Two "Goldwater girls" campaigning for Barry Goldwater, the Republicans' 1968 presidential candidate, with blue placards. (Miller/BIPs/Getty Images)
John F. Kennedy on the campaign trail in Wisconsin ahead of the 1960 presidential election. (Stan Wayman/The LIFE Picture Collection/Shutterstock)
So, why did networks switch?
It’s a question with no definitive answer. From 1984, CBS joined ABC in labeling Republicans red and Democrats blue. CNN switched at the 1992 presidential election and NBC followed suit in 1996, though it chose more of a pink shade for that year’s Republican nominee, Bob Dole.
There is no evidence that the major networks actively coordinated; they may simply have copied one another until they all aligned with ABC’s arbitrary R-for-Reagan logic. After all, ABC’s evening news was, by the turn of the 1990s, the most watched among the major networks.
CNN staffers approached for this story recall aligning with other media to avoid confusing audiences. NBC News’ former executive vice president, William Wheatley, meanwhile told Vox in 2016 that his network had also decided to mirror its competitors’ approach “so as not to have a confusion for the viewers.”
Blue placards supporting Republican candidates George H. W. Bush and Dan Quayle in 1992, by which time CNN, CBS and ABC's electoral maps were all using red for the GOP. (Diana Walker/The Chronicle Collection/Getty Images)
And while it is plausible the Democrats had been unhappy about being associated with a color carrying negative, McCarthyist connotations (the anti-communist “Red Scare” will have been fresher in the memory in the years after the Cold War), there is similarly no evidence that networks deemed the association unfair, or that the party lobbied them to change.
The decisive election
If TV stations were broadly aligned by 1996, print media outlets still played by their own rules. Time magazine reported that year’s result with a map showing Bill Clinton as red and Dole as blue, while the Washington Post’s 2000 election front page also featured a color map marking Democrats as red.
Nonetheless, 2000 marked a watershed moment. And that’s because color-coded maps were, perhaps, never so important in understanding an election’s outcome.
Bush vs.
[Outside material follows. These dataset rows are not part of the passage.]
Computed values

trigonal lithium niobate, Cr replacing Nb, at the chemical-potential limit giving the lowest formation energy, Δμ(Cr) = -4.53 eV, Δμ(Nb) = -7.66 eV (elemental references)
functional: r²SCAN with HSE06 band edges
remark: not checked against measurements
E_f(q = +1, EF = E_VBM): -0.93 eV
E_f(q = 0, EF = E_VBM): 1.44 eV
E_f(q = -1, EF = E_VBM): 3.94 eV
E_f(q = -2, EF = E_VBM): 6.62 eV
energy of defect formation with the Fermi level at the gap centre: 1.42 eV

α-silicon nitride, Zn in an interstitial position, growth conditions chosen to minimise the dopant's formation energy, Zn chemical potential 0 eV referenced to the element
functional: r²SCAN with HSE06 band edges
remark: a lower state may be missing; not checked against measurements
E_f(q = +2, EF = E_VBM): -2.33 eV
E_f(q = +1, EF = E_VBM): 0.42 eV
E_f(q = 0, EF = E_VBM): 3.90 eV
E_f(q = -1, EF = E_VBM): 9.50 eV
E_f(q = -2, EF = E_VBM): 14.96 eV
energy of defect formation with the Fermi level at the gap centre: 3.48 eV

low quartz (silica), Se replacing O, at the chemical-potential limit giving the lowest formation energy, Δμ(Se) = -0.77 eV, Δμ(O) = -4.53 eV (elemental references)
functional: r²SCAN with HSE06 band edges
remark: not converged with the cell's size; not checked against measurements
E_f(q = +1, EF = E_VBM): -0.87 eV
E_f(q = 0, EF = E_VBM): 1.31 eV
E_f(q = -1, EF = E_VBM): 9.40 eV
E_f(q = -2, EF = E_VBM): 16.62 eV
energy of defect formation with the Fermi level at the gap centre: 1.31 eV

rhombohedral germanium telluride, I replacing Te, at the chemical-potential limit giving the lowest formation energy, Δμ(I) = -1.06 eV, Δμ(Te) = -0.08 eV (elemental references)
functional: r²SCAN+rVV10 with HSE06 band edges
remark: not checked against measurements
E_f(q = +1, EF = E_VBM): 1.17 eV
energy of defect formation with the Fermi level at the gap centre: 1.53 eV

wurtzite AlN (P63mc), B on N's site, in the growth that favours it most, with chemical potentials relative to the elements of -0.09 eV for B and -3.26 eV for N
functional: r²SCAN with HSE06 band edges
remark: not checked against measurements
E_f(q = +1, EF = E_VBM): 2.16 eV
E_f(q = 0, EF = E_VBM): 4.27 eV
E_f(q = -1, EF = E_VBM): 7.26 eV
E_f(q = -2, EF = E_VBM): 11.07 eV
energy of defect formation with the Fermi level at the gap centre: 4.27 eV

Ta3N5 (tantalum(V) nitride) (No. 63), B replacing N, site 4c, CN = 4 (Ta), d_mean = 2.14 Å, Δμ(B) = -1.73 eV, Δμ(N) = -1.02 eV vs. elemental references
functional: r²SCAN with HSE06 band edges
remark: a lower state may be missing; an unsure finite-size correction; not checked against measurements
E_f(q = +6, EF = E_VBM): -5.96 eV
energy of defect formation with the Fermi level at the gap centre: 0.85 eV

zinc-blende InSb (F-43m), Fe on In's site, in the growth that favours it most, with chemical potentials relative to the elements of 0 eV for Fe and -0.41 eV for In
functional: r²SCAN+rVV10 with HSE06 band edges
remark: an unsure finite-size correction; not checked against measurements
E_f(q = 0, EF = E_VBM): 1.33 eV
E_f(q = -1, EF = E_VBM): 1.70 eV
E_f(q = -2, EF = E_VBM): 2.73 eV
energy of defect formation with the Fermi level at the gap centre: 1.33 eV

HfZrO4 (Cmmm), interstitial F, with the pure elements as reservoirs
functional: HSE06
remark: a lower state may be missing; the guest may have taken a host atom's site; not checked against measurements
E_f(q = +1, EF = E_VBM): -2.23 eV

Simulation summary

Crystal	Space group	System	Theory	Result	experiment
YC₃	Cmcm	-	DFT-r2SCAN	D_calc 4.47 g cm⁻³; cohesive energy E_c 6.84 eV atom⁻¹; N(E_F) 0.276 per eV per atom	-
LiHCO2·H2O	Amm2	-	vdW-DF3-opt2	D_calc 1.49 g cm⁻³; decomposition energy ΔE_d (compound minus competing phases) 89 meV atom⁻¹	-
PtSbP	P2₁3	-	HSE06+D3	V/N 18.0 A^3/atom	-
Na₂PdSn₂	I4₁/amd	-	r2SCAN, for the best-conducting or the mean polarisation	lowest plasmon energy for the electric field along the most conductive direction or averaged over directions 11.77 eV	-
Tl₂In	I4/mmm	-	r2SCAN with the coupling to phonons	electronic heat capacity coefficient γ_el (r2SCAN functional) 6.23 mJ/(mol K²)	-
Na₂Zn(N₃)₄	C2/m	-	HSE06, on the structure from r2SCAN, of the electrons alone, at long wavelengths	Δn (HSE06) 0.532; n_HSE06 1.587	-
ZnTiN₂	Pmc2₁	temperature: 300	DFT-r2SCAN	largest eigenvalue of κ_lat (r2SCAN, phonon BTE, T = 300 K) 35.30 W m-1 K-1; smallest eigenvalue of the κ_L tensor at 300 K (r2SCAN-BTE) 25.62 W m-1 K-1; ratio of κ_L in the most conductive direction to that in the least conductive at 300 K (Boltzmann transport, r²SCAN) 1.38; isotropic average of the lattice thermal conductivity tensor at 300 K without isotopic disorder (phonon Boltzmann equation, r2SCAN meta-GGA) 31.12 W m-1 K-1; r2SCAN BTE mode-averaged phonon linewidth normalized by frequency at 300 K 1.1 %; phonon MFP at 50% of cumulative κ_L at 300 K from the Boltzmann transport equation with r2SCAN 160.7 nm	-
Mg₂Ir₃Ge	P6₃/mmc	-	anisotropic Eliashberg theory in PBEsol	superconducting transition temperature from anisotropic Eliashberg theory 10.4 K	-
MoSe₂	R3m	-	HSE06+D3, of the electrons alone, at long wavelengths	refractive index anisotropy (Δn) 1.113; index of refraction 3.680	MoSe2 (2H, P63/mmc): refractive index 3.26 (at 400 nm, Kramers-Kronig reflectivity); MoSe2 (layered, uniaxial, P63/mmc): size of the birefringence 1.44 (at 1550 nm, optically negative, spectroscopic ellipsometry)
Na₃F₂	P3̄m1	-	DFT-PBE	net magnetic moment μ 0.00 μ_B/atom	-
LaCu₂Sn₂	P4/nmm	-	DFT-r2SCAN	formation enthalpy -0.50 eV atom⁻¹	-
Au3GaSb2	P-62m	-	r2SCAN+rVV10, for the best-conducting or the mean polarisation	lowest plasmon energy for the electric field along the most conductive direction or averaged over directions 12.22 eV	-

Gore was among the tightest and most contentious races in US history. Amid recounts, litigation and a Supreme Court ruling on Florida’s decisive result (the state’s 25 Electoral College votes eventually carried Bush to victory), the election dragged out for over a month. Maps offered the media an invaluable way of communicating how the race had unfolded, nationally and within Florida, where individual counties were on a knife’s edge.